Cloud-based digitization workflow with rich metadata acquisition for cultural heritage objects
Krzysztof Kutt, Luiz do Valle Miranda, Jakub Gomułka, Grzegorz J. Nalepa
TL;DR
The paper presents a cloud-based digitization workflow that enables domain experts to acquire rich metadata for cultural heritage objects using familiar Microsoft 365 tools, culminating in a linked data knowledge graph (TAO) populated from Excel-based metadata. It combines The Knowledge Matrix (TKM), the Standard Entries Catalog (SEC), and a Mapping system (MAP) with Office Script and Python validators, stored in SharePoint and extended into an OWL-based TAO ontology. Evaluation across two pilots and two workshops demonstrates the approach's practicality, yielding a large, queryable knowledge base and confirming usability for the Jagiellonian Library while remaining compatible with existing workflows. The work offers a scalable, accessible methodology for GLAM institutions to enrich metadata and enable interoperable, RDF-based representations of their collections.
Abstract
In response to several cultural heritage initiatives at the Jagiellonian University, we developed a new digitization workflow in collaboration with the Jagiellonian Library (JL). The solution is based on easy-to-access technological solutions -- Microsoft 365 cloud with MS Excel files as metadata acquisition interfaces, Office Script for validation, and MS Sharepoint for storage -- that allows metadata acquisition by domain experts regardless of their experience with information systems.
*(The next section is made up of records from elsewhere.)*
DFT results

formula  symmetry  system  lab value  method  remark  surface energy per unit area [J m⁻²]
Bi2InTl  Pmma  (100)-oriented surface, 7.2 Å thick film  -  r²SCAN  doubtful: it includes the strain energy of another functional's geometry  0.28
AsAuGaP  R3m  (11-20)-oriented surface, 5.8 Å thick film  -  PBE  -  0.39
GaIn3Sb4  Cm  (010)-oriented surface, 11.6 Å thick film  -  r²SCAN  doubtful: it includes the strain energy of another functional's geometry  0.45
AsGa2P  P-4m2  (100)-oriented surface, 5.9 Å thick film  -  PBEsol  -  0.82
MgO3Zn2  Immm  (001)-oriented surface, 9.0 Å thick film  -  rigid-ion Morse (force field)  -  1.98
Ge2NbSi2Ti  C2  (100)-oriented surface, 6.4 Å thick film  -  r²SCAN  doubtful: it includes the strain energy of another functional's geometry  1.80
NiPd  R-3m  (11-20)-oriented surface, 4.0 Å thick film  -  PBE  -  1.72
AlInO3  R3c  (11-20)-oriented surface, 7.8 Å thick film  -  PBE+D3(BJ)  doubtful: it includes the strain energy of another functional's geometry  1.57
Pb3Sn  P63/mmc  (0001) surface, 5.6 Å film  -  PBE  doubtful: it includes the strain energy of another functional's geometry  0.19
MoTi  Cmmm  (100)-oriented surface, 7.9 Å thick film  -  PET-OMat-S (machine-learned potential)  -  2.27
Cd2SSe  P4/mmm  (110) surface, 11.1 Å film  -  LDA  doubtful: it includes the strain energy of another functional's geometry  0.43
Ag3H4LiPd2  Amm2  (010)-oriented surface, 4.6 Å thick film  -  PBE  -  0.51
orthorhombic tridymite (O2Si)  C222_1  (110)-oriented surface, 13.2 Å thick film  O2Si (amorphous): mean surface energy = 0.259 J/m² (296 K, surface enthalpy, dried precipitated silica gel, heat of solution calorimetry)  PBE+D3(BJ)  doubtful: it includes the strain energy of another functional's geometry  1.85
BCr  Cmcm  (001)-oriented surface, 4.3 Å thick film  -  rev-vdW-DF2  doubtful: it includes the strain energy of another functional's geometry  4.24
CuNi  C2/m  (001)-oriented surface, 16.8 Å thick film  -  EAM (force field)  -  2.70
CdPbS2  R-3m  (10-10)-oriented surface, 6.9 Å thick film  -  PET-MAD-S 1.6 (machine-learned potential)  -  0.49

Task: estimate the r²SCAN+rVV10 result for triclinic PuK4O4 (P-1, No. 2).
Answer: formation energy -2.11 eV/atom

Task: estimate the DFT-r2SCAN result for Eu2Zn2O2SeS (P3m1).
Answer: formation energy -2.02 eV/atom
## monoclinic HfO2 (P21/c), Li on Hf's site, net spin 2 μB at charge +1 and 1 μB at charge 0
DD-r²SCAN + one-dimensional multiphonon theory with HSE06 coupling results
remark: the same atoms are lower as another defect; the host also self-traps holes; from an extrapolated curve; near or past the s-wave limit, so it only shows fast capture; such values missed their lab check badly, and real capture can be far faster
direct nonradiative multiphonon hole capture cross section at T = 300 K, initial charge state 0: 1.8e-14 cm²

DFT results

thortveitite (scandium pyrosilicate) (C2/m, monoclinic), point defect Rh$_{\mathrm{Sc}}$, 1/8 substitution | DFT (PBEsol) | substitution energy E$_{sub}$ 8.57 eV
{"formula": "tetragonal CrRu₂ZnN", "sg": "#123", "xc": "GAM", "bulk modulus [GPa]": 176}
{"formula": "NbW3Se5Te3", "sg": "P3m1", "case": "+1.5% uniaxial strain along [0001]", "xc": "rVV10", "volume [Å³/atom]": 23.9}
{"formula": "hexagonal ScRhGe", "sg": "#189", "case": "under uniaxial strain of -1.6% in the [112̄0] direction", "xc": "HISS", "computed band gap [eV]": 0.00}
{"formula": "Zr4Co5Ag3Sn4", "sg": "P-43m", "xc": "PBEsol", "remark": "without LO-TO splitting", "highest zone-center phonon [cm-1]": 224}
{"formula": "orthorhombic Mg₃YTe₄", "sg": "#65", "xc": "rMS-RPBEl", "formation energy [eV/atom]": -0.95}
{"formula": "triclinic Ag₂InAlSSe₃", "sg": "#1", "xc": "PBEsol", "formation energy [eV/atom]": -0.50}
{"formula": "tetragonal FeCo₂Ga₃", "sg": "#123", "xc": "LDA", "magnetic moment [μB/atom]": 0.00}
{"formula": "orthorhombic Co₃Pd₄Ni", "sg": "#25", "case": "under uniaxial strain of +0.5% in the [010] direction", "xc": "EAM (force field)", "energy relative to the unstrained cell [meV/atom]": 0.183, "uniaxial stress, positive in tension [GPa]": 0.892}
{"formula": "RuMo5Cu2", "sg": "P-6m2", "xc": "r2SCAN", "density of states within about 0.2 eV of the Fermi level [states/eV per atom]": 1.018}
{"formula": "monoclinic CuGaTeS", "sg": "#9", "case": "+1% biaxial strain parallel to (001)", "xc": "B3PW91", "computed band gap [eV]": 1.87}
{"formula": "rhombohedral VMnCo₄Ga₂", "sg": "#166", "case": "+3% biaxial strain parallel to (0001)", "xc": "PBEsol", "volume [Å³/atom]": 11.9}
{"formula": "monoclinic NiIr₂Se₄", "sg": "#12", "case": "uniaxial strain ∥ [001]: -2.4%, transverse dimensions constant", "xc": "EV93", "density of states within about 0.2 eV of the Fermi level [states/eV per atom]": 0.696}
First-principles data

AgCu₉ in P4/mmm, No. 123, (101) surface, 10.2-Å-thick slab
functional: GGA-PBEsol
work function Φ: 4.56 eV

LaCr₂P₂ in I4/mmm, No. 139, (101) surface, 10.7-Å-thick slab
functional: HSE03
remark: doubtful
work function Φ: 4.23 eV

VMo₃ in Immm, No. 71, (010) surface, 8.7-Å-thick slab
functional: r²SCAN
work function Φ: 4.62 eV

NiAl₅ in P4/mmm, No. 123, (110) surface, 5.9-Å-thick slab
functional: GGA-PBEsol
work function Φ: 4.50 eV

Ti4C2O in C2/m, (001) surface, 9.2 Å film
functional: optB88-vdW
work function Φ: 4.19 eV

MnPd₃Al₄ in P4/mmm, No. 123, (110) surface, 4.2-Å-thick slab
functional: r²SCAN
work function Φ: 4.69 eV

δ-platinum dibismuthide, (100) surface, 11.2-Å-thick slab
functional: HSE06
work function Φ: 4.37 eV

ZrCo6Si6 in P6/mmm, (10-11) surface, 11.0 Å film
functional: GGA-PBEsol
work function Φ: 5.01 eV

{"compound": "VGeO₄", "space_group": "I4₁md, tetragonal", "system": "(110) slab, 8.9 Å thick layer", "method": "CHGNet 0.3.0 (machine-learned potential)", "surface energy γ [J m⁻²]": 0.50}
{"compound": "SrTiO₃", "space_group": "R3̄, rhombohedral", "system": "(101̄1) slab, 13.3 Å thick layer", "method": "HSE06", "surface energy γ [J m⁻²]": 0.71}
{"compound": "U₃O₈", "space_group": "P6̄2m, hexagonal", "system": "(101̄0) slab, 5.9 Å thick layer", "method": "MACE-MPA-0 (machine-learned potential)", "surface energy γ [J m⁻²]": 0.69}
{"compound": "Hf₃Rh₂PdAl₃", "space_group": "P6̄2m, hexagonal", "system": "(101̄0) slab, 18.5 Å thick layer", "method": "r2SCAN", "surface energy γ [J m⁻²]": 2.26}
{"compound": "Sc₄TiN₅", "space_group": "I4/mmm, tetragonal", "system": "(110) slab, 4.4 Å thick layer", "method": "HSEsol", "remark": "doubtful: it includes the strain energy of another functional's geometry", "surface energy γ [J m⁻²]": 1.47}
{"compound": "MgHfSn₂", "space_group": "R3̄m, rhombohedral", "system": "(101̄0) slab, 3.8 Å thick layer", "method": "PBEsol", "surface energy γ [J m⁻²]": 0.98}
{"compound": "Pd8SbSe2", "space_group": "C2/m", "system": "(100) surface, 20.9 Å film", "method": "HSE06", "remark": "doubtful: it includes the strain energy of another functional's geometry", "surface energy γ [J m⁻²]": 0.49}
{"compound": "WNi₃", "space_group": "P6₃/mmc, hexagonal", "system": "(101̄0) slab, 8.7 Å thick layer", "method": "MACE-MPA-0 (machine-learned potential)", "surface energy γ [J m⁻²]": 2.17}
{"compound": "BaMnPtO₆", "space_group": "P312, trigonal", "system": "(112̄0) slab, 10.2 Å thick layer", "method": "LDA+U", "remark": "doubtful: it includes the strain energy of another functional's geometry", "surface energy γ [J m⁻²]": 1.22}
{"compound": "SrZnOTe", "space_group": "Cmc2₁, orthorhombic", "system": "(100) slab, 6.4 Å thick layer", "method": "PBEsol", "surface energy γ [J m⁻²]": 0.47}
{"compound": "Nb4SnC2S", "space_group": "P-6m2", "system": "(11-20) surface, 8.1 Å film", "method": "HISS", "remark": "doubtful: it includes the strain energy of another functional's geometry", "surface energy γ [J m⁻²]": 2.25}
{"compound": "Ti₄AuGaC₂", "space_group": "P6̄m2, hexagonal", "system": "(112̄0) slab, 7.6 Å thick layer", "method": "r2SCAN+SOC", "remark": "doubtful: it includes the strain energy of another functional's geometry", "surface energy γ [J m⁻²]": 2.29}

Simulation summary

| crystal | symmetry | case | theory | electron work function [eV] |
|---|---|---|---|---|
| (11-20) Nb2CN surface | P3m1, trigonal | 6.2 Å thick | DFT (r2SCAN) | 3.73 |
| (11-20) In3Se surface | R-3m, rhombohedral | 5.9 Å thick | DFT (PBEsol) | 4.00 |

Calculated properties

According to r2SCAN, K2CoO3 in Cmme has a formation energy from the elements of -1.47 eV per atom.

DFT results

- CH$_3$ on Rh(111) with 4.0 preadsorbed CHC per nm², slab cell with a surface area of 1.01 nm²: rev-vdW-DF2 (remark: the surface itself rearranges; the layer rearranges into a lower form than its reference) shortest C–Rh bond length between adsorbate and surface 2.09 Å, C–H bond length in the adsorbate 1.10 Å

r2SCAN meta-GGA gives Y2PtCu3 (Pmm2) a nearest neighbours (Cu–Cu) of 2.38 Å, a nearest neighbours (Pt–Cu) of 2.51 Å, a nearest neighbours (Y–Cu) of 2.98 Å and a nearest neighbours (Y–Pt) of 3.01 Å. r2SCAN meta-GGA predicts that Ta3V3Sb2 (R32) has a resistivity times mean free path along worst axis of 36.8 ×10⁻¹⁶ Ω m². r²SCAN+rVV10 gives CaLa2MgN (P4/mmm) a colour CIELAB (L*) of 74, a colour CIELAB (a*) of -2, a colour CIELAB (b*) of -3 and a colour CIELAB (C*) of 3. r2SCAN meta-GGA predicts that AgAu2Bi (P4/mmm) has a wavelength (dip in reflectance) of 500 nm and a reflectance (dip in reflectance) of 57 %. r2SCAN meta-GGA predicts that ordered Sr0.5Ca0.5Ir (Amm2) has an electrons per atom (filled shells, Ir 5d) of 8.3 and a band centre from the Fermi level (filled shells, Ir 5d) of -2.59 eV. r2SCAN meta-GGA predicts that Pt5Ge (C2/m) has a formation energy of -0.20 eV/atom. r2SCAN meta-GGA predicts that LaIr3Si2 (Imma) has a permittivity at 633 nm (ε1) of 7.8 and a permittivity at 633 nm (ε2) of 18. HSE06 hybrid DFT predicts that Na2CeVCl8 (P2/m) has a computed least direct gap of 2.50 eV.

CoAl (space group Pm-3m) | DFT-PBEsol (remark: not checked against measurements) | bulk ballistic conductance per area at 300 K (along [110]): 0.436 ×10¹⁵ S/m²
Mo (space group Im-3m) | DFT (r2SCAN) (remark: not checked against measurements) | bulk ballistic conductance per area at 300 K (along [1-1-1]): 1.20 ×10¹⁵ S/m²
IrAl (space group Pm-3m) | PBEsol + non-self-consistent spin-orbit coupling on rescaled r2SCAN geometries (remark: not checked against measurements) | bulk ballistic conductance per area at 300 K (along [100]): 0.326 ×10¹⁵ S/m²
Computed values

Within rev-vdW-DF2, the surface reaction NH2NH_ads → NH2_ads + NH_ads over Rh(211) is found to have a N–N distance at the transition state (breaking bond) of 2.06 Å, a magnitude of the imaginary frequency at the transition state in the rigid-slab approximation of 329 cm-1, a transition-state net Bader charge of the adsorbate of -0.46 e and a ZPE correction to the forward barrier of -0.13 eV.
## C$_{18}$H$_{12}$CuN$_{6}$S$_{4}$ (space group P$\bar{1}$)
r2SCAN+rVV10 shifted to the HSE06 gap results
refractive index at 589 nm (at 35° from a): 1.64
refractive index at 589 nm (at 55° from b): 1.99
refractive index at 589 nm (at 19° from c): 2.33

## Co$_{2}$InTi (space group P4/mmm)
r2SCAN results
shear modulus: 84.7 GPa
Young's modulus: 211 GPa
Poisson ratio: 0.25
density: 8.18 g/cm³
hydrostatic bulk modulus: 138 GPa
universal anisotropy index: 0.11

## As$_{2}$CaNa$_{2}$Zn (space group Pmc2$_{1}$)
r2SCAN results
r2SCAN gap without the coupling: 0.73 eV

## Cr$_{2}$MnMoO$_{8}$ (space group Cmmm)
r2SCAN+U results
field gradient Vzz (Mn): -2.81 ×10²¹ V/m²
field gradient's asymmetry (Mn): 0.67
quadrupole coupling size (Mn): 22.4 MHz
highest NQR line (Mn): 6.27 MHz
field gradient Vzz (Cr): -3.06 ×10²¹ V/m²
field gradient's asymmetry (Cr): 0.52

Computed values

Fe2NiGa inverse Heusler alloy (110), film thickness 4.0 Å | PBEsol+DMFT | largest lasting moment of a d shell in the paramagnet 2.549 μB | largest instantaneous moment of a d shell 2.757 μB
ScSbSeTe2 (P1), neutral Sc vacancy (site 3 of 3), 30-atom cell | r2SCAN+D3(BJ) (remark: doubtful: the cell, or its vacuum, may be too small for this result) | mean outward shift of the defect site's first shell of neighbours 0.225 Å | largest shift of a host atom 0.642 Å
SrRh2B2 (010) (Fddd, No. 70), film thickness 9.3 Å | r2SCAN+D3(BJ)-ATM | density of states within about 0.2 eV of the Fermi level 0.419 states/eV per atom
ScHf2B6 (P-31m, No. 162), W substitutional on Hf, substituted fraction x = 1/12 | OFR2 | refractive index at 589 nm 3.860 | refractive index at 193 nm 1.990 | extinction coefficient at 193 nm 1.821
MACE-MPA-0 (machine-learned potential) predicts that Ti2P2O9 [P21/c] (-0.8% uniaxial strain along [010]) has a volume per atom of 16 Å^3/atom. In experiments on unstrained Ti2P2O9 (P-1), the volume is 14.88 Å³/atom (diffraction).
r2SCAN predicts that cubic TiMo3 intermetallic [No. 225] has an a of 6.297 Å, a density of 8.932 g/cm3 and a mean nearest-neighbour distance of 2.727 Å.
First-principles data

Within PBEsol+DMFT, tetragonal RhIn6 (No. 123) is found to have a maximum long-time d-shell magnetic moment in the paramagnetic phase of 0.042 Bohr magnetons and a largest instantaneous d-electron local moment of 1.122 Bohr magnetons.
A (010)-oriented surface of monoclinic Pd5Au2Zn2 (No. 12) (slab thickness = 7.9 Å) was studied in HISS (remark: doubtful: it includes the strain energy of another functional's geometry), where its surface energy γ equals 1.31 J/m^2.
Within r2SCAN, a neutral S monovacancy (VS) (next to 3 Cd and 1 Zn) in trigonal CdZn3S2Te2 (No. 156) (pure-element reservoirs, 32-atom supercell) is found to have a defect formation enthalpy ΔH_f of 3.44 eV.
Within r2SCAN, a Zn-for-Co substitution (ZnCo) in tetragonal CoSi4 (No. 139) (substituted fraction x = 1/5) is found to have a cell length a of 3.740 angstrom, a unit-cell parameter c of 10.30 angstrom, an average nearest-neighbor distance at the 8-coordinate dopant site of 2.418 angstrom and a change in average atomic volume of 3.434 %.
Within HSE06, a (100)-oriented surface of tetragonal Co2WSi2 (No. 139) (slab thickness = 5.3 Å) (remark: doubtful: it includes the strain energy of another functional's geometry) is found to have a surface energy γ of 2.65 J/m^2.
A (11-20)-oriented surface of rhombohedral Zr3TaC2N2 (No. 166) (slab thickness = 4.8 Å) was studied in r²SCAN+SOC (remark: doubtful: it includes the strain energy of another functional's geometry), where its surface energy γ equals 3.29 J/m^2.
Within PBEsol, a neutral Al antisite on the Y site (AlY) in rhombohedral yttrium orthoaluminate (YAlO3) (No. 167) (40-atom supercell) is found to have a calculated max. energy gap near E_F of 4.789 eV and a calculated gap between the highest occupied and lowest unoccupied levels of 4.789 eV.
Ni substituting for Pt in PtCuAl (P-3m1) (1 in 12) was studied in r2SCAN, where its density of electronic states g(E) within roughly 0.4 eV on either side of the Fermi level equals 0.336 states/eV per atom.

The ultimate goal is to create a knowledge graph that describes the analyzed collections, linked to general knowledge bases, as well as to other cultural heritage collections, so careful attention is paid to the high accuracy of metadata and proper links to external sources. The workflow was evaluated in two pilot studies and in two workshops, which allowed for its refinement and confirmation of its correctness and usability for JL. The knowledge graph created as a result of these pilot studies was made available in a public git repository. As the proposed workflow does not interfere with existing systems or domain guidelines regarding digitization and basic metadata collection in a given institution, but extends them in order to enable rich metadata collection, not previously possible, we believe that it could be of interest to all GLAMs.